European equities rose sharply on Friday, adding to gains made in the previous session on ECB stimulus hints, with bouncing commodities prices boosting energy and mining stocks.
By 0908 GMT, the pan-European FTSEurofirst 300 was up 2.5 per cent at 1,326.82 points. The index had gained 2.1 per cent on Thursday after European Central Bank head Mario Draghi said financial markets turmoil and concerns over China will prompt a March review of the bank's monetary policy.
In spite of the gains, the FTSEurofirst 300 is down more than 7 per cent since the start of the year and some investors remained cautious saying the rebound could be short-lived.
"It needs to be seen if and for how long merely comments and, at best, potential prospects of further ECB action will manage to push concerns about the Chinese economy and global growth in general out of the limelight," said City of London Markets trader Markus Huber. "
"More action will be needed by other central banks like the BOJ and the PBoC in order to bring much needed long-term calm and optimism back into the markets," he added.

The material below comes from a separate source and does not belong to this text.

First-principles data

crystal & space group & system & method & lattice constant a [Å] & lattice constant c [Å] & density [g/cm³] & mean distance to the nearest neighbour [Å] & shortest distance from Pb to its first shell of neighbours [Å] & longest distance from Pb to its first shell of neighbours [Å] \\
\hline
lead tin selenide Pb$_2$SnSe$_3$ & P$\bar{3}$m1 & at 2 GPa & DFT (PBE) & 4.303 & 10.55 & 7.560 & 3.032 & 3.062 & 3.067 \\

Oil stocks were the top sectoral gainer, up 4.4 per cent, after a rally brought crude prices back above the key $30 mark, as cold weather as well as firmer financial markets gave traders reason to cash in on record short positions.
Shares in oil majors Total, Royal Dutch Shell and Eni were up between 3 per cent and 5 per cent. Shares in Saipem added 1.3 per cent after the Italian oil services group priced a 3.5 billion euros cash call at a steep discount, as expected.
Miners were the also among the top gainers, up 3.6 per cent, as metal prices rose.
Italian luxury goods Tod's rose 5.2 per cent after reporting a better-than-expected 7.4 per cent rise in 2015 sales, boosted by a strong performance across its brands and favourable currency moves that helped offset weakness in Hong Kong.
Delhaize also rose, by 1.6 per cent, on solid results. German software maker SAP fell 0.6 per cent giving up earlier gains as some brokers said its new 2017 target was no big surprise.
Philips fell 0.2 per cent after the company said a $3.3 billion deal to sell its components business to a consortium of Asian buyers broke down over US national security objections.
"The termination of the Lumileds transaction came as a surprise after the rather confident tone at the Q3 results to solve the issues around the regulatory clearance," ING said in a note.